## DESCRIPTION OF THE TASK
According to the text passage on the CLI package and its release flow, which file is the monorepo release source of truth?

## TEXT PASSAGE
= = = =

To refresh the shipped schema artifact from the built CLI entrypoint during package work:

pnpm --dir packages/cli gen:config-schema

Maintainer notes

The package exports the CLI runtime plus assistant helper subpaths from dist/**, exposes both murph and vault-cli bins from the same built entrypoint, and keeps src/index.ts as the package entrypoint with src/bin.ts as the launcher.

Machine-facing callers should rely on incur's native envelope via --verbose --format json instead of a Murph-specific wrapper contract.

Current repo-local package responsibilities include:

  • the published command graph and install surface
  • CLI-owned command routing, onboarding entry, and built binary launchers
  • inbox and device command surfaces that delegate to headless owner packages
  • release ownership for the public @murphai/murph package and bins

Programmatic assistant, setup, and shared usecase APIs now stay in workspace-private owner packages such as @murphai/assistant-cli, @murphai/setup-cli, @murphai/assistant-engine, and @murphai/operator-config. The public npm install story is still @murphai/murph; the release flow bundles those private owners into the CLI tarball instead of publishing them as separate npm products.

Release flow

Release and publish actions remain user-operated. The monorepo release source of truth is scripts/release-manifest.json, and the normal entrypoints are:

pnpm release:check
pnpm release:patch

Pre-release and exact-version flows use the same root script:

bash scripts/release.sh preminor --preid alpha
bash scripts/release.sh 0.1.0-rc.1 --dry-run

The release flow bumps the five public packages in the manifest to one shared version, updates packages/cli/CHANGELOG.md, writes packages/cli/release-notes/v<version>.md, and then creates a repository tag so .github/workflows/release.yml can pack and publish the public tarballs in dependency order. Workspace-private runtime packages remain in the monorepo and are bundled into the public tarballs when a public package still depends on them at runtime.

npm trusted publishing is configured per package on npm, not once per repository. Because this monorepo still publishes a small set of @murphai/* packages, maintainers should bootstrap those package-level trust bindings before relying on tag-driven release publication:

pnpm release:trust:github -- --dry-run
pnpm release:trust:github -- --yes

Those commands target the current publishable package set in scripts/release-manifest.json and bind each package to cobuildwithus/murph via .github/workflows/release.yml.

If a package is already bound to the wrong workflow or repository in npm, revoke that package's existing trust entry with npm trust list and npm trust revoke, then rerun pnpm release:trust:github -- --yes.

= = = =

## STORED DATA
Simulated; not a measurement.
{"formula": "CaMg4Cu2", "space_group": "Cmmm", "property": "relaxed structure and formation energy", "method": {"name": "r²SCAN", "program": "dft", "known_error": "On alloys and other crystals with few anions or none in our tests, it missed measured formation enthalpies by 0.05 eV per atom and volumes by 1.5% on average. Its competing phases and elements may have used any of our builds. Put on one zero, their energies agreed within 0.13 meV per atom in nine of ten, but about one magnetic run in fifty ended in another state."}, "notes": ["A learned potential took the relaxation's first steps, and DFT finished it. No distortion of lower symmetry was looked for, except any that an order of spins or orbitals brings, so the crystal may be unstable against one.", "The hull is built from a list of measured and predicted phases of these elements, in the same method. Most of those were relaxed by a learned potential and then loosely by DFT, which in a few left the potential's cell as it was.", "In our tests the cohesive energies of 22 transition metals missed by 0.4 eV per atom on average, and a compound carries its elements' errors in proportion.", "The states at the Fermi level are averaged over about 0.1 eV.", "A label such as Mg1 counts that element's sites, in the structure's order.", "The formation energy is relative to fcc Ca, hcp Mg and fcc Cu.", "Our list of phases has no other structure of this formula, so none was compared."], "structure": {"cell": {"a": 4.256, "b": 16.016, "c": 4.327}, "sites": [["Ca", "2a", 0, 0, 0], ["Mg", "4i", 0, 0.3256, 0], ["Mg", "4j", 0, 0.1754, 0.5], ["Cu", "4j", 0, 0.4261, 0.5]], "relaxed_in": "r²SCAN", "before_relaxation": {"source": "a calculated one from the Alexandria database", "space_group": "Cmmm", "cell": {"a": 4.359, "b": 16.008, "c": 4.301}, "sites": [["Ca", "2a", 0, 0, 0], ["Mg", "4i", 0, 0.3235, 0], ["Mg", "4j", 0, 0.176, 0.5], ["Cu", "4j", 0, 0.4248, 0.5]]}}, "values": {"formation_energy_eV_per_atom": -0.041, "energy_above_hull_meV_per_atom": 78, "cohesive_energy_eV_per_atom": 2.43, "band_gap_eV": 0.0, "states_at_fermi_level_per_eV_per_atom": 0.43, "unenhanced_sommerfeld_coefficient_mJ_per_K2_per_mol_of_atoms": 1.01, "density_g_per_cm3": 2.98, "volume_Å3_per_atom": 21.07, "magnetic_order": "none", "dimensions_of_bonding": 3, "is_polar": false, "nearest_neighbours_Å": {"Cu–Cu": 2.37, "Mg–Cu": 2.68, "Ca–Cu": 3.26}, "neighbours": {"Ca": "8 Cu at 3.26 Å and 8 Mg (4 at 3.51 and 4 at 3.55 Å)", "Mg1": "2 Cu at 2.70 Å (107° apart), 8 Mg (4 at 3.03, 2 at 3.22 and 2 at 3.24 Å) and 2 Ca at 3.51 Å [cuboctahedron]", "Mg2": "2 Cu at 2.68 Å (105° apart), 8 Mg (4 at 3.03, 2 at 3.20 and 2 at 3.24 Å) and 2 Ca at 3.55 Å", "Cu": "1 Cu at 2.37 Å, 4 Mg (2 at 2.68 and 2 at 2.70 Å) and 4 Ca at 3.26 Å"}, "lowest_mixture_of_other_formulas": [{"formula": "CaMg2", "space_group": "P6_3/mmc", "share_of_atoms": 0.429, "formation_energy_eV_per_atom": -0.131, "structure_is_from": "the Materials Project"}, {"formula": "MgCu2", "space_group": "Fd-3m", "share_of_atoms": 0.286, "formation_energy_eV_per_atom": -0.126, "structure_is_from": "the Materials Project"}, {"formula": "Mg2Cu", "space_group": "Fddd", "share_of_atoms": 0.286, "formation_energy_eV_per_atom": -0.095, "structure_is_from": "the Materials Project"}], "energy_above_that_mixture_meV_per_atom": 78}, "notes_on_the_results": {"notes": ["No moments survive from a start with parallel spins."]}, "run_times": {"relaxation_and_ground_state": ["The learned potential PET-MAD, first guess at the structure, which DFT may not use (7 atoms): 11 s on 4 vCPUs (Intel Xeon).", "r²SCAN single point, 4 runs (7 atoms): from 7 s (224 k-points, light settings) to 12 s (576 k-points) on 4 vCPUs (Intel Xeon), summing to 39 s.", "r²SCAN relaxation, 2 runs (7 atoms): 11 s (280 k-points, 7 steps) and 21 s (576 k-points, 13 steps) on 16 vCPUs (Intel Xeon).", "r²SCAN single point with band energies (7 atoms, 320 k-points, bands at 281 k-points): 8 s on 16 vCPUs (Intel Xeon).", "Together these used 14 vCPU-minutes."]}}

= = = =

## THE ANSWER
scripts/release-manifest.json